Pitt hasn’t been nominated for an acting Oscar since though he has picked up a few Best Picture nods as a producer and even won one too. Moneyball and The Big Short (2016) were both produced through his Plan B production company though it was in 2013, with 12 Years A Slave, that he was finally allowed to take a gold statue home.
The Steve McQueen-directed movie was nominated in nine categories and as well as winning Best Picture it saw Lupita Nyong’o and John Ridley win for Best Supporting Actress and Best Adapted Screenplay, respectively.
Pitt had a small role in the film based on the life of Solomon Northup (Chiwetel Ejiofor), a free black man from upstate New York who was kidnapped and sold into slavery in the South, though the win as a producer marked a move away from the limelight into a more supportive behind-the-scenes role.
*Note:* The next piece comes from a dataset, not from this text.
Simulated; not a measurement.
{"formula": "Zr3Ga", "space_group": "Pm-3n", "property": "plasma frequency and Fermi velocity", "method": {"name": "r²SCAN", "program": "The DFT code and BoltzTraP2 26.3.1", "known_error": "In our tests on 28 metals, its plasma frequencies missed the measured ones by 13% in the median and were mostly too high, most of all in the magnets Fe and FeSn, at 1.7 and 2.6 times the measured."}, "notes": ["BoltzTraP2 interpolated the bands from 330 irreducible k-points. The sums over the Fermi surface are at 300 K, without spin–orbit coupling. The plasma frequency is Drude's, unscreened. All electrons are taken to have one mean free path λ, which isn't calculated. Correlations that make electrons heavier are left out.", "These are the figures of the magnetic order that is given, and can change much with that order."], "caution": "The crystal's structure or ground state is in some doubt; see the notes after the results.", "values": {"plasma_frequency_eV": 3.71, "rms_fermi_velocity_1e5_m_per_s": 3.28, "resistivity_times_mean_free_path_1e-16_ohm_m2": 13.8, "spin_polarisation_of_current_percent": 8}, "structure": {"cell": {"a": 5.5}, "sites": [["Zr", "6c", 0.25, 0, 0.5], ["Ga", "2a", 0, 0, 0]], "relaxed_in": "r²SCAN", "starting_structure": "a calculated one from the Alexandria database"}, "ground_state": {"method": "r²SCAN", "program": "dft", "energy_above_hull_meV_per_atom": 73, "magnetic_order": "ferromagnetic", "kind_of_order_is_decided_in_this_method": false}, "notes_on_the_results": {"notes": ["The mean plasma frequency is 2.73 eV for the majority spin and 2.52 eV for the minority spin, which add in squares. In these sums the two spins have 0.72 and 0.29 states per eV and atom, with root-mean-square velocities of 2.86 and 4.16 × 10⁵ m/s. With one relaxation time, the current's spin polarisation is 8%, in favour of the majority spin.", "The remaining notes are on the crystal's structure and ground state.", "Another structure of this formula, one from the Materials Project in space group Pm-3m, lies 26 meV per atom below the crystal.", "The magnetic order is undecided, since a rougher run with opposed spins, which are slight within the atomic spheres, ended near or below parallel spins and wasn't followed up. DFT often gives a metal weak moments that the real one lacks, so this one's may not be real."]}, "run_times": {"this_property": ["r²SCAN single point with band energies (8 atoms, 9×9×9 k-mesh, bands at 28 k-points, spin-polarised): 26 s on 4 vCPUs (Intel Xeon).", "r²SCAN single point with band energies, 8 runs (8 atoms, 9×9×9 k-mesh, spin-polarised): from 10 s (bands at 60 k-points) to 28 s (bands at 320 k-points) on 16 vCPUs (AMD EPYC), summing to 2.6 min.", "BoltzTraP2, band interpolation and Boltzmann transport, 4 runs (8 atoms): from 6 s (16 bands, 28 irreducible k-points) to 8 s (18 bands, 330 irreducible k-points) on 4 vCPUs (AMD EPYC), summing to 27 s.", "Together these used 45 vCPU-minutes."]}}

Plan B Entertainment has helped produce several Oscar-winning movies in the time since, including Selma, Moonlight, Beautiful Boy, If Beale Street Could Talk and Vice and Pitt has simultaneously taken a step back from acting, which he spoke about during a recent interview with The New York Times.
“It’ll be fewer and farther in between for me, just because I have other things I want to do now,” Pitt said. “When you feel like you’ve finally got your arms around something, then it’s time to go get your arms around something else.”
This new attitude may have contributed to his decision to not actively campaign this Oscar season if he does get nominated for either or both of his 2019 performances.
“Oh, man. I’m gonna abstain,” he told Entertainment Weekly.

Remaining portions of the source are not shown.